> Your instructions:
Scan the records and identify every line in which the string "layer" occurs, then return those lines.

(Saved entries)
{"compound": "La-Pd-Sn compound LaPd₄Sn₂", "space_group": "I4/mcm, tetragonal", "system": "(1 0 1) facet, 8.8-Å-thick slab", "method": "hybrid DFT (HSE06)", "electron work function [eV]": 3.98}
{"compound": "La-Zn-Ga compound LaZn₅Ga₂", "space_group": "Immm, orthorhombic", "system": "(0 1 0) facet, 14.1-Å-thick slab", "method": "DFT (PBEsol)", "electron work function [eV]": 4.16}
{"compound": "Mn-Fe-Ni compound MnFe₂Ni₃", "space_group": "Amm2, orthorhombic", "system": "(0 1 0) facet, 5.2-Å-thick slab", "method": "DFT-LDA", "electron work function [eV]": 4.56}
{"compound": "Zn2Al7", "space_group": "P-31m", "system": "(10-10) surface, 4.2 Å film", "method": "hybrid DFT (HSE06)", "electron work function [eV]": 4.33}
{"compound": "Ta₂Te₂Se", "space_group": "C2/m, monoclinic", "system": "2D sheet, 2-layer", "method": "rVV10", "electron work function [eV]": 4.87}
{"compound": "VMoN2", "space_group": "P-6m2", "system": "(11-20) surface, 4.2 Å film", "method": "r2SCAN+D3(BJ)-ATM", "electron work function [eV]": 3.99}
{"compound": "Ba₂CuO₄ (barium copper oxide)", "space_group": "I4/mmm, tetragonal", "system": "(0 0 1) facet, 12.8-Å-thick slab", "method": "rev-vdW-DF2", "electron work function [eV]": 3.41}
{"compound": "Ru-Cu-Al compound Ru₃CuAl₂", "space_group": "P3̄m1, trigonal", "system": "(101̄0) facet, 10.9-Å-thick slab", "method": "BEEF-vdW", "electron work function [eV]": 4.84}
{"compound": "Sc-Rh-Zn compound Sc₃Rh₄Zn", "space_group": "R3̄m, rhombohedral", "system": "(101̄0) facet, 6.4-Å-thick slab", "method": "hybrid DFT (HSE06)", "electron work function [eV]": 3.73}
{"compound": "Ti₆Al₂O (titanium aluminum oxide)", "space_group": "P3̄m1, trigonal", "system": "(0001) facet, 9.3-Å-thick slab", "method": "DFT (r2SCAN)", "electron work function [eV]": 4.52}
{"compound": "Fe2CoPt", "space_group": "I-4m2", "system": "(100) surface, 3.6 Å film", "method": "BEEF-vdW", "electron work function [eV]": 4.62}
{"compound": "NbPdTe₂ (niobium palladium telluride)", "space_group": "P2₁/c, monoclinic", "system": "2D sheet, 2-layer", "method": "rev-vdW-DF2", "electron work function [eV]": 4.52}
{"compound": "Mo-Ru compound Mo₂Ru₅", "space_group": "R3̄m, rhombohedral", "system": "(0001) facet, 15.5-Å-thick slab", "method": "r2SCAN+D3(BJ)-ATM+SOC", "electron work function [eV]": 4.75}
{"compound": "Ir-Ag-Zn compound IrAg₂Zn₈", "space_group": "Immm, orthorhombic", "system": "(0 1 0) facet, 10.1-Å-thick slab", "method": "r2SCAN+SOC", "electron work function [eV]": 4.43}
{"compound": "MgAgF₄ (magnesium silver fluoride)", "space_group": "P2₁/c, monoclinic", "system": "(0 0 1) facet, 13.5-Å-thick slab", "method": "DFT-LDA", "electron work function [eV]": 7.37}
{"compound": "Nb₅Pd₄As₄ (niobium palladium arsenide)", "space_group": "I4/m, tetragonal", "system": "(1 1 0) facet, 14.8-Å-thick slab", "method": "DFT (r2SCAN)", "electron work function [eV]": 4.13}
{"compound": "Zr-Ti-Ga compound Zr₂TiGa₂", "space_group": "P4/mbm, tetragonal", "system": "(1 0 0) facet, 3.5-Å-thick slab", "method": "DFT (PBEsol)", "electron work function [eV]": 3.89}
{"compound": "ScHf₂N₃ (scandium hafnium nitride)", "space_group": "P3̄m1, trigonal", "system": "(101̄0) facet, 5.5-Å-thick slab", "method": "SOGGA", "electron work function [eV]": 4.11}
{"compound": "NiV₂S₄ (nickel vanadium sulfide)", "space_group": "C2/m, monoclinic", "system": "(0 0 1) facet, 15.6-Å-thick slab", "method": "HSEsol", "electron work function [eV]": 5.42}
{"compound": "Au-In-Bi compound Au₃In₂Bi₂", "space_group": "C2/m, monoclinic", "system": "(1 1 0) facet, 8.1-Å-thick slab", "method": "mBEEF", "remark": "doubtful: the cells may differ in a second way, such as a distortion that only some of them made, so their differences needn't come from the stated change", "electron work function [eV]": 4.34}
{"compound": "Rh-Pd compound RhPd₅", "space_group": "Cmmm, orthorhombic", "system": "(0 1 0) facet, 11.6-Å-thick slab", "method": "WC", "electron work function [eV]": 5.06}
{"compound": "BaZnGa", "space_group": "P63/mmc", "system": "(11-20) surface, 6.5 Å film", "method": "DFT (r2SCAN)", "electron work function [eV]": 2.92}
{"compound": "Ag-In compound AgIn₅", "space_group": "Cmmm, orthorhombic", "system": "(0 1 0) facet, 6.5-Å-thick slab", "method": "hybrid DFT (HSE06)", "remark": "doubtful", "electron work function [eV]": 4.23}
{"compound": "Ca-La-Zn compound Ca₂LaZn₃", "space_group": "P4/mmm, tetragonal", "system": "(1 1 0) facet, 10.2-Å-thick slab", "method": "DFT (PBEsol)", "electron work function [eV]": 2.97}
GGA-PBEsol predicts that Zn₂HgS₃ (space group P3m1) has a density ρ of 5.584 g/cm³, a mean nearest-neighbour (NN) spacing of 2.362 Å, a cell parameter a of 3.889 Å, a c-axis length of 19.41 Å and a ⟨d_NN⟩ (Zn site, 4-fold coordination) of 2.348 Å.

GGA-PBEsol gives PbSnSSe (space group R3m) (-1% isotropic strain within the (0001) plane) a cell parameter a of 4.140 Å, a c-axis length of 20.71 Å, a density ρ of 7.082 g/cm³, a mean nearest-neighbour (NN) spacing of 2.911 Å, a shortest center-to-vertex distance in the Pb coordination polyhedron of 2.947 Å and a longest Pb bond length in the first coordination shell of 3.022 Å.

GGA-PBE gives Er2V17B3 (space group R-3m) a cell parameter a of 9.056 Å and a c-axis length of 13.50 Å.

GGA-PBE gives SnSi₃O₈ (space group Fmm2) (at 1 GPa) a longest O bond length in the first coordination shell of 1.639 Å and a relative volume variation of -1.050 %.

MACE-MPA-0 (machine-learned potential) gives BiMn2ScO6 (space group R3) (-2.4% biaxial strain in the (0001) plane, other dimensions held) a ΔE vs. the undeformed cell of 16.21 meV per atom and a mean biaxial stress (tension positive) of -9.214 GPa.

GLLB-SC gives In₂AlP₃ (space group P3m1) (under uniaxial strain of +1.6% in the [0001] direction) a calculated E_g of 1.94 eV.

GGA-PBEsol gives TiCr₃Al₂C₂ (space group P3m1) (under uniaxial strain of +1.2% in the [112̄0] direction) an electronic DOS in a window of about ±0.2 eV centered on the Fermi energy of 0.596 states/eV per atom, a ΔE vs. the undeformed cell of 1.574 meV per atom and a uniaxial stress (+ tensile, − compressive) of 3.673 GPa.

GGA-PBEsol predicts that InGa₃P₄ (space group R3m) has a cell volume per atom of 21.4 Å3/atom.

MACE-MPA-0 (machine-learned potential) gives La₂YAl₃O₉ (space group P4/mmm) (+1.5% isotropic strain within the (001) plane) a ΔE vs. the undeformed cell of 5.393 meV per atom and a mean biaxial stress (tension positive) of 5.190 GPa.

r2SCAN meta-GGA predicts that SnWO5 (space group Pmn21) (-4.5% biaxial strain in the (010) plane) has a calculated E_g^dir of 1.524 eV.

GGA-PBE predicts that ZrTaC₂ (space group P4/mmm) has an electronic DOS in a window of about ±0.2 eV centered on the Fermi energy of 0.287 states/eV per atom and an average Fermi velocity of 7.480 10⁵ m/s.

GGA-PBEsol predicts that Ba₂ZrTiO₆ (space group Fm3̄m) (under uniaxial strain of +0.5% in the [110] direction) has a calculated E_g^dir of 2.361 eV.

GFN1-xTB (tight binding) gives W3MoS4Se4 (space group Pm) (+1.5% uniaxial strain along [010]) (remark: doubtful) an effective mass of electrons of 0.98 m_e.

GGA-PBE gives an atomically thin sheet of SnSSe (remark: doubtful) an EA of 5.43 eV.

mBJ predicts that GeHf₂N₄ (space group P2₁/m) (remark: doubtful) has an effective mass of electrons of 0.53 m_e.

GGA-PBEsol gives GaAl₂As₃ (space group Imm2) (at 1.5 GPa) (remark: without LO-TO splitting) a highest optical phonon frequency at Γ of 364 cm^-1.

Experimentally, Ga0.8In0.2As (alloy, F-43m) has a band gap of 1.13 eV (film, 300 K, direct, epitaxial single crystal on (100) GaAs, n = 1e17 to 1e18 cm-3, electroreflectance). HSE06@PBE gives InGa₄As₅ (space group I4̄) a calculated E_g^dir of 0.961 eV.

GFN1-xTB (tight binding) gives GaAlP₂ (space group Pm) (Pm atomic arrangement with 56% mixed pairs) an energy relative to the Pm ordering with 44% unlike pairs of -6.754 meV per atom.

HSE06@PBE gives hexagonal GeSb₄Te₇ (+1% isotropic strain within the (0001) plane) (remark: doubtful: the step to a band edge, which was taken from another method's bands, may not hold here) a calculated E_g^dir of 0.207 eV.

GGA-PBEsol predicts that SnP2 (space group Pa-3) has a cell volume per atom of 20.8 Å3/atom.

GGA-PBE predicts that HfZrO₄ (space group I4₁/a) (under uniaxial strain of +0.8% in the [001] direction) has an effective mass of electrons of 0.88 m_e.

DFT-LDA predicts that beta-NiZn (space group Pm-3m) has an electronic DOS in a window of about ±0.2 eV centered on the Fermi energy of 0.546 states/eV per atom and an average Fermi velocity of 4.746 10⁵ m/s.

GGA-PBEsol gives Fe₃Co₄Pt (space group Cmmm) (under uniaxial strain of -1.2% in the [001] direction) a cell volume per atom of 11.6 Å3/atom.

r2SCAN meta-GGA predicts that La₂ScFeO₆ (space group R3̄) (at 20 GPa) has a relative volume variation of -13.01 %.

DFT-LDA predicts that TaSi₃C₄ (space group P3m1) has an electronic DOS in a window of about ±0.2 eV centered on the Fermi energy of 0.303 states/eV per atom.

GGA-PBE predicts that PbTi2SnO6 (space group P4/mmm) (at 4.5 GPa) (remark: doubtful: the result may have an error that comes from the set-up or the analysis) has an effective mass of electrons of 0.66 m_e.

GFN1-xTB (tight binding) gives WMoS₂Se₂ (space group P3m1) (-4.5% isotropic strain within the (0001) plane) (remark: doubtful: it relaxed to a cell whose proportions differ from the given one's by over 8%) a ΔE vs. the undeformed cell of 48.27 meV per atom and a mean biaxial stress (tension positive) of -10.33 GPa.

MACE-MPA-0+D3(BJ) (machine-learned potential) predicts that MgZnSe₂ (space group P6₃mc) (at 2 GPa) has a cell volume per atom of 23.7 Å3/atom.

HSE06@PBE gives Mg2ZnO3 (space group P-3m1) (-0.8% uniaxial strain along [1-100]) a calculated E_g of 5.01 eV.

In the lab, CuS (P63/mmc) shows a highest zone-centre phonon of 475 cm⁻¹ (film, Raman spectroscopy). GGA-PBE gives CuS (space group F-43m) (remark: without LO-TO splitting) a highest optical phonon frequency at Γ of 266 cm^-1.

GGA-PBEsol predicts that HgInGaSe₄ (space group Aem2) (remark: doubtful: the gap is so narrow that the bands may be inverted) has an effective mass of electrons of 0.06 m_e.

EAM (force field) predicts that Fe₅Co₄Pd (space group P4/m) (under uniaxial strain of -2.4% in the [110] direction) has a cell volume per atom of 11.6 Å3/atom.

> Answer to this problem:
{"compound": "Ta₂Te₂Se", "space_group": "C2/m, monoclinic", "system": "2D sheet, 2-layer", "method": "rVV10", "electron work function [eV]": 4.87}
{"compound": "NbPdTe₂ (niobium palladium telluride)", "space_group": "P2₁/c, monoclinic", "system": "2D sheet, 2-layer", "method": "rev-vdW-DF2", "electron work function [eV]": 4.52}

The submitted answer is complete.